Spider Man

高可用代理IP池高并发生成器一些实战经验

Highly Available Proxy IP Pool, Highly Concurrent Request Builder, Some Application

site	document	Last Modified time
some proxy site,etc.	Proxy pool	20-06-01
music.163.com	Netease	18-10-21
-	Press Test System	18-11-10
news.baidu.com	News	19-01-25
note.youdao.com	Youdao Note	20-01-04
jianshu.com/csdn.net	blog	20-01-04
elective.pku.edu.cn	Brush Class	19-10-11
zimuzu.tv	zimuzu	19-04-13
bilibili.com	Bilibili	20-06-06
exam.shaoq.com	shaoq	19-03-21
data.eastmoney.com	Eastmoney	19-03-29
hotel.ctrip.com	Ctrip Hotel Detail	19-10-11
douban.com	DouBan	19-05-07
66ip.cn	66ip	19-05-07

keyword

Big data store
High concurrency requests
Support WebSocket
method for font cheat
method for js compile
Some Application

Quick Start

docker is on the road.

$ git clone https://github.com/iofu728/spider.git
$ cd spider
$ pip install -r requirement.txt
# load proxy pool
$ python proxy/getproxy.py                             # to load proxy resources

To use proxy pool

''' using proxy requests '''
from proxy.getproxy import GetFreeProxy                # to use proxy
proxy_req = GetFreeProxy().proxy_req
proxy_req(url:str, types:int, data=None, test_func=None, header=None)
''' using basic requests '''
from util.util import basic_req
basic_req(url: str, types: int, proxies=None, data=None, header=None, need_cookie: bool = False)

→ **PROBLEM**:
According to the Spider Man proxy pool page, which Python script is run to load proxy resources?

→ **RECORDS PROVIDED**:
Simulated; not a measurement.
{"formula": "Sc8Te4Se3S", "space_group": "R-3m", "property": "relaxed structure and formation energy", "method": {"name": "r²SCAN", "program": "dft", "known_error": "On compounds other than oxides and halides in our tests, it missed measured formation enthalpies by 0.06 eV per atom and volumes by 1.6% on average. Its competing phases and elements may have used any of our builds. Put on one zero, their energies agreed within 0.13 meV per atom in nine of ten, but about one magnetic run in fifty ended in another state."}, "notes": ["A learned potential took the relaxation's first steps, and DFT finished it. No distortion of lower symmetry was looked for, except any that an order of spins or orbitals brings, so the crystal may be unstable against one.", "The values with spin–orbit coupling rest on a further run, with no atom moved. All the others leave it out.", "The hull is built from a list of measured and predicted phases of these elements, in the same method. Most of those were relaxed by a learned potential and then loosely by DFT, which in a few left the potential's cell as it was.", "In our tests the cohesive energies of 22 transition metals missed by 0.4 eV per atom on average, and a compound carries its elements' errors in proportion.", "The states at the Fermi level are averaged over about 0.1 eV.", "A label such as Sc1 counts that element's sites, in the structure's order.", "Our list of phases has no other structure of this formula, so none was compared."], "structure": {"cell": {"a": 7.935, "c": 19.791}, "sites": [["Sc", "6c", 0, 0, 0.2378], ["Sc", "18h", 0.1556, 0.8444, 0.5684], ["Te", "3a", 0, 0, 0], ["Te", "9e", 0.5, 0, 0], ["Se", "9d", 0.5, 0, 0.5], ["S", "3b", 0, 0, 0.5]], "relaxed_in": "r²SCAN", "before_relaxation": {"source": "a calculated one from the Alexandria database", "space_group": "R-3m", "cell": {"a": 7.953, "c": 19.806}, "sites": [["Sc", "6c", 0, 0, 0.2373], ["Sc", "18h", 0.1569, 0.8431, 0.5686], ["Te", "3a", 0, 0, 0], ["Te", "9e", 0.5, 0, 0], ["Se", "9d", 0.5, 0, 0.5], ["S", "3b", 0, 0, 0.5]]}}, "values": {"formation_energy_eV_per_atom": -1.594, "energy_above_hull_meV_per_atom": 54, "cohesive_energy_eV_per_atom": 4.83, "band_gap_eV": 0.0, "states_at_fermi_level_per_eV_per_atom": 0.43, "unenhanced_sommerfeld_coefficient_mJ_per_K2_per_mol_of_atoms": 1.02, "density_g_per_cm3": 5.26, "volume_Å3_per_atom": 22.48, "magnetic_order": "none", "formation_energy_with_spin_orbit_eV_per_atom": -1.588, "band_gap_with_spin_orbit_eV": 0.0, "states_at_fermi_level_with_spin_orbit_per_eV_per_atom": 0.43, "dimensions_of_bonding": 3, "is_polar": false, "nearest_neighbours_Å": {"Sc–S": 2.53, "Sc–Se": 2.69, "Sc–Te": 2.95}, "neighbours": {"Sc1": "3 Se at 2.69 Å, 3 Te at 2.97 Å and 3 Sc at 3.69 Å [ScSe₃Te₃ octahedron, angles 84 to 95°]", "Sc2": "1 S at 2.53 Å, 2 Se at 2.73 Å, 3 Te (2 at 2.95 and 1 at 3.12 Å) and 5 Sc (2 at 3.45, 1 at 3.69 and 2 at 3.70 Å) [ScSSe₂Te₃ octahedron, angles 82 to 98°]", "Te1": "6 Sc at 3.12 Å", "Te2": "6 Sc (4 at 2.95 and 2 at 2.97 Å)", "Se": "6 Sc (2 at 2.69 and 4 at 2.73 Å)", "S": "6 Sc at 2.53 Å"}, "lowest_mixture_of_other_formulas": [{"formula": "Sc2TeSe", "space_group": "P6_3/mmc", "share_of_atoms": 0.75, "formation_energy_eV_per_atom": -1.611, "structure_is_by_analogy": true}, {"formula": "Sc2TeS", "space_group": "P6_3/mmc", "share_of_atoms": 0.25, "formation_energy_eV_per_atom": -1.759, "structure_is_by_analogy": true}], "energy_above_that_mixture_meV_per_atom": 54}, "notes_on_the_results": {"notes": ["Through its 3 Te and 3 Se, Sc1 shares edges with 12 Sc, and corners with 6 Sc (Sc–Se/Te–Sc 180°). Through its 3 Te, 2 Se and 1 S, Sc2 shares edges with 12 Sc, and corners with 6 Sc (Sc–S/Se/Te–Sc 180°).", "The formation energy is relative to hcp Sc (ferromagnetic in r²SCAN, unlike the real metal; the moments lower that metal by about 40 meV per Sc atom), trigonal Te, trigonal Se and orthorhombic S₈.", "No lower state came from starting with parallel or opposed spins."]}, "run_times": {"relaxation_and_ground_state": ["The learned potential PET-MAD, first guess at the structure, which DFT may not use (16 atoms): 19 s on 4 vCPUs (Intel Xeon).", "r²SCAN single point, 8 runs (16 atoms): from 21 s (3×3×3 k-mesh, spin-polarised) to 63 s (98 k-points, spin-polarised, light settings) on 4 vCPUs, summing to 5.0 min.", "r²SCAN single point, 3 runs: from 12 s (32 atoms, 49 k-points, spin-polarised, light settings) to 20 s (16 atoms, 700 k-points) on 16 vCPUs, summing to 46 s.", "r²SCAN relaxation (16 atoms, 5×5×5 k-mesh, 7 steps): 20 s on 16 vCPUs (AMD EPYC).", "r²SCAN single point with band energies (16 atoms, 5×5×5 k-mesh, bands at 90 k-points): 19 s on 16 vCPUs (AMD EPYC).", "r²SCAN single point with density of states (16 atoms, 4×4×4 k-mesh, 8×8×8 k-mesh for the density of states): 9 s on 16 vCPUs (AMD EPYC).", "r²SCAN+SOC single point with density of states (16 atoms, 4×4×4 k-mesh, 8×8×8 k-mesh for the density of states): 61 s on 16 vCPUs (Intel Xeon).", "Together these used 63 vCPU-minutes."]}}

["Ba", 0.9308, 0.8509, 0.4184], ["Mg", 0.9974, 0.6934, 0.7041], ["Mg", 0.422, 0.5704, 0.2553], ["Mg", 0.6997, 0.6809, 0.4976], ["O", 0.1671, 0.882, 0.6914], ["Mg", 0.8586, 0.6725, 0.5967], ["O", 0.8688, 0.2787, 0.6303], ["O", 0.9816, 0.415, 0.2962], ["Mg", 0.6668, 0.5165, 0.7196], ["O", 0.2486, 0.7366, 0.8003], ["O", 0.8044, 0.6083, 0.466], ["Mg", 0.6837, 0.6924, 0.3333], ["Mg", 0.1177, 0.3313, 0.2759], ["Mg", 0.7315, 0.8653, 0.569], ["O", 0.5613, 0.5533, 0.3858], ["O", 0.0815, 0.5462, 0.4973], ["Mg", 0.1149, 0.5456, 0.7706], ["Mg", 0.6073, 0.1498, 0.4722], ["O", 0.9201, 0.1495, 0.4325], ["Mg", 0.0246, 0.032, 0.8424], ["O", 0.2954, 0.3588, 0.2455], ["O", 0.8202, 0.6247, 0.6681], ["Mg", 0.9879, 0.046, 0.3145], ["O", 0.7828, 0.3128, 0.4893], ["O", 0.8915, 0.8766, 0.6101], ["O", 0.9285, 0.4457, 0.8077], ["Mg", 0.1149, 0.2037, 0.4199], ["Mg", 0.9387, 0.2908, 0.3527], ["Mg", 0.6965, 0.7672, 0.765], ["Mg", 0.9126, 0.5662, 0.512], ["Mg", 0.8706, 0.286, 0.241], ["O", 0.6293, 0.9896, 0.4562], ["Mg", 0.4193, 0.7608, 0.8346], ["Mg", 0.8194, 0.0594, 0.495], ["Mg", 0.3284, 0.9931, 0.528], ["O", 0.3802, 0.2674, 0.7666], ["Mg", 0.5929, 0.9994, 0.7834], ["O", 0.9111, 0.9648, 0.906], ["O", 0.5936, 0.5819, 0.2734], ["O", 0.8049, 0.174, 0.8887], ["O", 0.4498, 0.0393, 0.7521], ["Ba", 0.4938, 0.4386, 0.8428], ["O", 0.5242, 0.9134, 0.311], ["O", 0.2827, 0.6004, 0.5726], ["O", 0.3838, 0.0652, 0.364], ["O", 0.283, 0.5521, 0.3063], ["Mg", 0.4774, 0.93, 0.2412], ["Mg", 0.4562, 0.8098, 0.4634], ["Mg", 0.7417, 0.0209, 0.3958], ["Mg", 0.4617, 0.2075, 0.7116], ["O", 0.5723, 0.6196, 0.7074], ["Mg", 0.8723, 0.5953, 0.8148], ["O", 0.9329, 0.1501, 0.2715], ["Mg", 0.834, 0.4358, 0.653], ["O", 0.1816, 0.9981, 0.823], ["O", 0.8257, 0.9214, 0.8111], ["Mg", 0.3563, 0.7511, 0.3358], ["Mg", 0.1323, 0.8034, 0.8313], ["O", 0.174, 0.0753, 0.4463], ["Mg", 0.0128, 0.9181, 0.5467], ["Mg", 0.4714, 0.6029, 0.5638], ["O", 0.7588, 0.4027, 0.2193], ["Mg", 0.8177, 0.3458, 0.7472], ["Mg", 0.8539, 0.3163, 0.5575], ["O", 0.4563, 0.1742, 0.497], ["O", 0.2044, 0.7653, 0.2964], ["O", 0.2084, 0.0622, 0.5587], ["Mg", 0.6997, 0.7471, 0.6576], ["O", 0.0877, 0.1856, 0.6339], ["Mg", 0.1537, 0.6518, 0.4334], ["Mg", 0.719, 0.5041, 0.2759], ["O", 0.0062, 0.7491, 0.7728], ["Ba", 0.1438, 0.443, 0.6559], ["Mg", 0.6032, 0.129, 0.8876], ["Mg", 0.0392, 0.7545, 0.3297], ["Mg", 0.2038, 0.439, 0.5226], ["Mg", 0.9786, 0.0057, 0.6679], ["Mg", 0.4359, 0.5583, 0.4343], 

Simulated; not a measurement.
{"formula": "Sr2RhPt3", "space_group": "R-3m", "property": "Bader charges", "method": {"name": "r²SCAN, with Bader's analysis of the density", "program": "our DFT code", "known_error": "In our tests on over 100 crystals, our DFT code's and VASP's mean charges of an element differed by 0.01 e in the median, and by about 0.3 e at most, in perchlorates, where our DFT code's match a calculation with all the electrons."}, "notes": ["A Bader charge is not an oxidation state: in a salt it's usually smaller, and in an alloy it also counts how the atoms share the space.", "Our own script averages the atoms' charges, and gives any maximum of the density on a bond between two like atoms of a non-metal or metalloid to those atoms.", "Electrons between the atoms, as in an electride, count as an atom's unless the density has a maximum there.", "The values leave out spin–orbit coupling."], "structure": {"cell": {"a": 5.497, "c": 13.478}, "sites": [["Sr", "6c", 0, 0, 0.3744], ["Rh", "3a", 0, 0, 0], ["Pt", "9d", 0.5, 0, 0.5]], "relaxed_in": "r²SCAN", "starting_structure": "a guess, made by putting other elements into another crystal's structure, and relaxing or resizing it with learned potentials"}, "values": {"mean_charges_e": {"Sr": 1.36, "Rh": -0.46, "Pt": -0.75}, "mean_basin_volumes_Å3": {"Sr": 16.5, "Rh": 19.5, "Pt": 21.7}}, "ground_state": {"method": "r²SCAN", "program": "our DFT code", "energy_above_hull_meV_per_atom": 0, "magnetic_order": "none"}, "run_times": {"this_property": ["Our DFT code, r²SCAN single point with Bader charges (6 atoms, 9×9×9 k-mesh): 15 s on 4 vCPUs (AMD EPYC)."]}}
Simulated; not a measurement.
{"material": "Pnma LaCrO₃(100) on Fd-3m CoAl₂O₄(110)", "family": "junctions of semiconductors and insulators", "design": {"substrate": "CoAl2O4", "film": "LaCrO3", "fit": 1}, "method": "One abrupt interface between two stoichiometric slabs in vacuum, at 0 K, with the film strained to the substrate. Indices are on the axes of each space group's standard setting. Each crystal was relaxed beforehand in r²SCAN+rVV10 in VASP. The learned potential PET-MAD ranked its faces and endings, and with D3 chose the arrangement, and but for magnetic metals and some other magnets set the film's thinning and inner displacements and each slab's far face, which DFT holds as they are. r²SCAN+rVV10 in our DFT code (PAW, 480 eV, dipole correction) relaxed up to 6 Å on each side of the interface, and the same atoms of each slab alone, for up to three pairs of endings. The values are those of the pair with the highest work of separation less the cost of its two cuts, which is the potential's less what the bare slabs gain in DFT. Band edges are those of the unstrained bulk crystals in HSE06, plus any spin–orbit shift from r²SCAN in VASP, lined up by the atoms' potentials in each slab's middle, and followed to the interface along any field there.", "check_against_measurements": {"summary": "The valence offsets were compared with published measurements on 103 pairs, whatever face was measured, and the conduction offsets on 40, many of them derived from measured gaps. They were 0.91 and 0.93 eV off (root mean square). Half of the valence offsets were within 0.38 eV, but 19 missed by over 1 eV, and the worst by 3.9 eV. Sorted afterwards, those with a face that is said to be made neutral by a partly filled plane, or with a warning of a field, did no better than predicting no change, and those with a gap of over 6 eV were about 1.2 eV off. The work and the dipole are unchecked. About a fifth of the library was added after this comparison: most of its magnets, ordered alloys and semimetals, every crystal of over 24 atoms, and those with Pr, Nd or a noble gas.", "properties": {"valence offset": {"bar": "missed, with a mean error in a change of 0.92 eV, against a bar of 0.35 and 1.76 for predicting no change", "least_change_taken_as_resolved": "0.95 eV"}, "conduction offset": {"bar": "missed, with a mean error in a change of 0.70 eV, against a bar of 0.35 and 1.42 for predicting no change", "least_change_taken_as_resolved": "0.95 eV"}}}, "known_limit": "Our DFT code often warns that a k-mesh, which is shifted off Γ, lacks the crystal's symmetry. For 107 bulk crystals with that warning, the HSE06 gaps were within 0.1 eV of VASP's. Its effect on the slabs is untested.", "warnings": ["HSE06 can miss a magnet's gap by over 1 eV. It makes those of iron(III)'s and chromium(III)'s oxides too wide, and those of manganese(II)'s compounds too narrow.", "Only one relative direction of the two magnets' spins was tried.", "Nothing tests how far the two crystals would react in time, or whether this interface could be grown. Other faces, endings or oxygen contents can give very different values."], "caution": "Some of these results are doubtful; see the notes after them.", "substrate": {"formula": "CoAl2O4", "space_group": "Fd-3m", "lattice_lengths_A": [8.068, 8.068, 8.068], "face": "(110)", "cells_in_the_ending": 1, "outer_planes_before_relaxing": "AlO, O at 0.3 Å, Co₂Al₂O₄ at 1.6 Å, Al₂O₂ at 2.9 Å (the cut goes through a plane of Al₂O₂, and leaves it partly filled, with AlO)", "on_the_relaxed_bare_face": "each element's outermost atom lies at a depth of 0.0 Å for O, 0.5 Å for Al and 1.4 Å for Co", "space_group_note": "The group is that without the spins. The cell was relaxed in a magnetic order of lower symmetry.", "hse06_gap_eV": 5.09, "r2scan_rvv10_gap_without_spin_orbit_coupling_eV": 2.26, "spin_orbit_coupling_included": false, "bare_ionisation_energy_eV": 7.23, "bare_electron_affinity_eV": 2.14}, "film": {"formula": "LaCrO3", "space_group": "Pnma", "lattice_lengths_A": [5.47, 7.74, 5.513], "face": "(100)", "cells_in_the_ending": 1, "outer_planes_before_relaxing": "O₂, La₂Cr₂O₂ at 1.2 Å, O₄ at 2.6 Å (the cut goes through a plane of O₄, and leaves it partly filled, with O₂)", "on_the_relaxed_bare_face": "each element's outermost atom lies at a depth of 0.0 Å for O, 0.8 Å for La and 1.0 Å for Cr", "space_group_note": "The group is that without the spins. The cell was relaxed in a magnetic order of lower symmetry.", "note": "The lattice lengths are the unstrained crystal's, and the bare levels the strained film's.", "hse06_gap_eV": 4.41, "r2scan_rvv10_gap_without_spin_orbit_coupling_eV": 2.45, "spin_orbit_coupling_included": false, "bare_ionisation_energy_eV": 6.17, "bare_electron_affinity_eV": 1.76}, "fit": "1 cell of LaCrO₃(100) on 1 of CoAl₂O₄(110), with [001] along [1-10], in 46.0 Å² and 168 atoms; the film is strained by +4.2% and +3.5% in the plane and −2.7% along its normal", "values": {"valence_offset_eV": -0.11, "conduction_offset_eV": -0.79, "work_of_separation_J_per_m2": 3.15, "shortest_distance_across_A": 1.8, "interface_dipole_eV": -1.17, "alignment": "between types I and II, as the two valence edges are nearly level"}, "standard_errors": {"valence_offset_eV": 0.03, "conduction_offset_eV": 0.03, "interface_dipole_eV": 0.02}, "definitions": {"valence_offset_eV": "The film's valence edge less the substrate's.", "conduction_offset_eV": "The film's conduction edge less the substrate's.", "work_of_separation_J_per_m2": "The energy to part the interface into two relaxed slabs, with the film still strained.", "shortest_distance_across_A": "The shortest distance between an atom of the substrate and one of the film.", "interface_dipole_eV": "How far joining raises the film's levels against the substrate's, from where a common vacuum level puts them.", "standard_errors": "Rough allowances for tied endings, a field in a slab, charge in r²SCAN's bands or a semimetal's gap on the k-mesh. They aren't statistical, and leave out the method's own error."}, "search": ["the learned potential PET-MAD, with D3's dispersion, relaxed 30 placings of 2 pairs of endings, and has a work of separation of 3.19 J/m² for this one", "CoAl₂O₄ ends, before relaxing and in one cell of its face, in AlO, O at 0.3 Å, Co₂Al₂O₄ at 1.6 Å, Al₂O₂ at 2.9 Å (the cut goes through a plane of Al₂O₂, and leaves it partly filled, with AlO)", "LaCrO₃ ends, before relaxing and in one cell of its face, in O₂, La₂Cr₂O₂ at 1.2 Å, O₄ at 2.6 Å (the cut goes through a plane of O₄, and leaves it partly filled, with O₂)", "the potential has no spin, and was given Zn in place of Co and Ga in place of Cr"], "other_endings": ["in the same DFT with LaCrO₃ ending in O₂, La₂Cr₂O₂ at 1.5 Å, O₄ at 2.9 Å (the cut goes through a plane of O₄, and leaves it partly filled, with O₂), which ranks 0.01 J/m² behind: valence offset −0.05 eV, conduction offset −0.73 eV, dipole −1.21 eV and work of separation 3.15 J/m², with a bare ionisation energy of 6.07 eV for LaCrO₃ and O–Al nearest across (its joined cell's furthest atom, of O, moved 2.83 Å; less sure, for states deep in a bare slab's gap, a rearranged joined cell and a rearranged bare slab)", "another pair of endings ties with the first, in this ranking or in the potential's alone, so its values could have come first"], "bonding": "shortest distance across 1.80 Å (O–Al, the film's atom first); contacts within 1.17 times their covalent radii and 0.7 Å of both atoms' shortest: O–Al 4.3 per nm² at 1.80–1.90 Å, Cr–O 4.3 per nm² at 1.93–1.95 Å, O–Co 2.2 per nm² at 1.94 Å, La–O 4.3 per nm² at 2.52–3.17 Å", "magnetism": ["bulk CoAl₂O₄ is antiferromagnetic, with 2.6 µB on Co, which came lowest from 2 collinear starts in VASP's r²SCAN before it was relaxed, by 16 meV for each magnetic atom; longer and non-collinear orders weren't tried, and the real crystal's may differ", "in our DFT code's spheres, which differ from VASP's, its magnetic atoms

→ **REPLY TO THE EXERCISE**:
proxy/getproxy.py